Next question:  Had it worked? Had ESPN’s Bill Simmons, champion of all things Boston, succeeded in organizing a series of live fan-chants during the game?  It turned out that he had, at least in part.  Via his twitter account “CelticChants,” Simmons suggested three taunts that the Boston crowd might hurl at the visiting Cavs.  The first one, “New York Knicks! New York Knicks!”, aimed at Lebron James and his aforementioned free agency, had in fact taken hold.   As the superstar took his first free throws, much of the crowd shouted in unison, an act the announcer Mark Breen described as “creative.”  Simmons’ other two suggestions were met with middling results.  But, unquestionably, the first one was a hit.
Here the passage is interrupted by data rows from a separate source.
DFT results

compound, space group, system, theory, remark, result
K2CuNbS4, Fddd, "(100) surface, 6.9 Å film", optB88-vdW, -, workfunction 4.1 eV
La2PtAl6Si4, "R-3m, no. 166", -, mBEEF, doubtful: it includes the strain energy of another functional's geometry, ΔHf -0.6 eV/atom
La2Cu3Ga4Al, "P-4m2, no. 115", "neutral missing Cu atom (4-fold site), pure-element reservoirs, 30-atom supercell", PBEsol, -, formation enthalpy 1.3 eV
Ge4C, R-3m, -, PET-MAD-S 1.6 (machine-learned potential), -, Hill-averaged shear modulus GH 50.75 GPa; Young's modulus E in the Hill approximation 127.0 GPa; elastic tensor component C11 148.9 GPa; elastic tensor component C12 44.28 GPa; elastic tensor component C13 47.18 GPa; elastic tensor component C33 197.9 GPa
LaScZn4, "F-43m, no. 216", "Ti replacing Sc, 1/4 substitution", r2SCAN, -, average DOS within approximately ±0.4 eV of the Fermi level 0.605 states/eV per atom; degree of spin polarisation around EF 11.22 %; total magnetization of the cell 2.874 Bohr magnetons; maximum spin magnetic moment on a single atom 1.852 Bohr magnetons
MgMnNi2N, "P4/mmm, no. 123", -, r2SCAN, -, atomic volume 12 Å3/atom
B2 IrAl, "Pm-3m, no. 221", "As replacing Ir, 1/16 substitution", PBEsol, -, average DOS within approximately ±0.4 eV of the Fermi level 0.307 states/eV per atom
ThPb3, -, "slab model of the (111) surface, about 11 Å thick, with bismuth in place of the outermost lead", PBEsol, doubtful, average DOS within approximately ±0.2 eV of the Fermi level 0.744 states/eV per atom
CdHgZn2Se4, "Pm, no. 6", -, GAM, -, K0 40 GPa
NbS2H, "R3m, no. 160", -, rev-vdW-DF2, -, ΔHf -1.0 eV/atom
C38-type MnAlGe, -, "Bi replacing Ge, 1/8 substitution", LDA, -, average DOS within approximately ±0.4 eV of the Fermi level 0.489 states/eV per atom; degree of spin polarisation around EF 5.59 %; total magnetization of the cell 19.02 Bohr magnetons; maximum spin magnetic moment on a single atom 2.747 Bohr magnetons
Ca2MgO3, Immm, "(001) surface, 4.9 Å film", HSEsol, -, calculated minimum direct energy gap 2.633 eV
AuAg2S2, "I4/mmm, no. 139", -, HSE06+D3(BJ), -, average DOS within approximately ±0.4 eV of the Fermi level 0.184 states/eV per atom
Zr4TiN5(110) slab, "I4/m, no. 87", 5.0 Å thin film, r2SCAN, -, mean nearest-neighbour distance 2.136 Å; distance between the top and bottom atomic planes of the slab 3.854 Å; closest atom–atom distance 2.118 Å
V3Cu2, "I4/mmm, no. 139", "Ni replacing Cu, 1/10 substitution", r2SCAN+rVV10, -, ΔE_sub -0.4 eV
GeSiC, "I-4m2, no. 119", "Ga replacing Si, 1/10 substitution", LDA, doubtful: it includes the strain energy of another functional's geometry, ΔE_sub -0.6 eV
Ti2VC3, I4/mmm, "(100) surface, 6.0 Å film", r2SCAN, -, surface energy 3.5 J m⁻²
Co7Ni2Cu, "P3m1, no. 156", -, HSE06, -, average DOS within approximately ±0.4 eV of the Fermi level 0.313 states/eV per atom; degree of spin polarisation around EF -27.18 %; maximum spin magnetic moment on a single atom 2.176 Bohr magnetons
Y3Ni2Zn(101) slab, "P4/mmm, no. 123", 12.9 Å thin film, PBEsol, -, workfunction 3.5 eV
V2CdBr6, "C2/m, no. 12", "2D form, thickness 1 layer", r2SCAN+D3(BJ), not the ground state, ionization potential (IP) 5.4 eV
L12 SnNi3, "Pm-3m, no. 221", -, PBEsol+DMFT, -, largest persistent d-electron local moment in the paramagnet 0.092 Bohr magnetons; max. d-shell μ_inst 0.986 Bohr magnetons; quasiparticle mass renormalisation 1.600
Al4P3As, "Amm2, no. 38", "neutral missing P atom (site 1 of 4), supercell of 32 atoms", r2SCAN, -, maximum spin magnetic moment on a single atom 0.068 Bohr magnetons
Mg2Ir3Sb, P-3m1, -, PBEsol, -, lowest zone-center optical phonon frequency (negative if imaginary) 104.1 1/cm
Ir3Co5, "I4/mmm, no. 139", "Al replacing Co (next to 8 Co and 4 Ir), 1/20 substitution", PBEsol+DMFT, -, largest persistent d-electron local moment in the paramagnet 1.154 Bohr magnetons; max. d-shell μ_inst 1.766 Bohr magnetons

My reaction to this result is unambiguous. I don’t like it for a gamut of reasons ranging from the aesthetic to the (mildly) philosophical.  For one, it strikes me as kind of lame.  There was a sense of corporate supervision in the suggestions, with the second chant of “Rondo’s Better,” being particularly uninspired.  Yes, I’m somewhat relieved that the previously mentioned idea of yelling “Precious, Precious” at the terribly overweight Shaquille O’Neal didn’t take hold in a Boston crowd whose racial sensitivity is sometimes questionable.  However, to me, if there’s an essence to crowd activity, it’s organicism, or at least home-grownness.  I’m not interested in anything that Robert Iger has potential say in.

Secondly, if the experiment is to see if such a thing can work – if new media can succeed in stirring this brand of collective action – then, well, it’s not a very well controlled inquiry.  Simmons, with access to all the mass audience Disney can muster, isn’t much of a test case.  It reminds me somewhat of Kim Jong-Il heading out to the golf course with an army of assistants to see if the game’s as tough as everyone says.  What do you know, beginner’s luck.  This isn’t the end of the world, but it strikes me as both a blurring of lines and really vain.  I’d feel better if Simmons had skipped the ESPN.com promotion of the idea or, even better, if a true “everyday fan” had given it a shot.

That said, Simmons and his unique power to turn commentary into real life action did bring me a great deal of joy this weekend.  I finally picked up David Halberstam’s The Breaks of the Game, a book that had been out of print for ages and still would be, were it not for Simmons’ repeated recommendations.  It’s a fantastic, truly important sports book that thousands would be missing out on if not for the Sports Guy.  So perhaps I’ll give him a pass on the chant thing. But my weekend certainly brings into sharp relief the power of an Internet star and some of its potential abuses.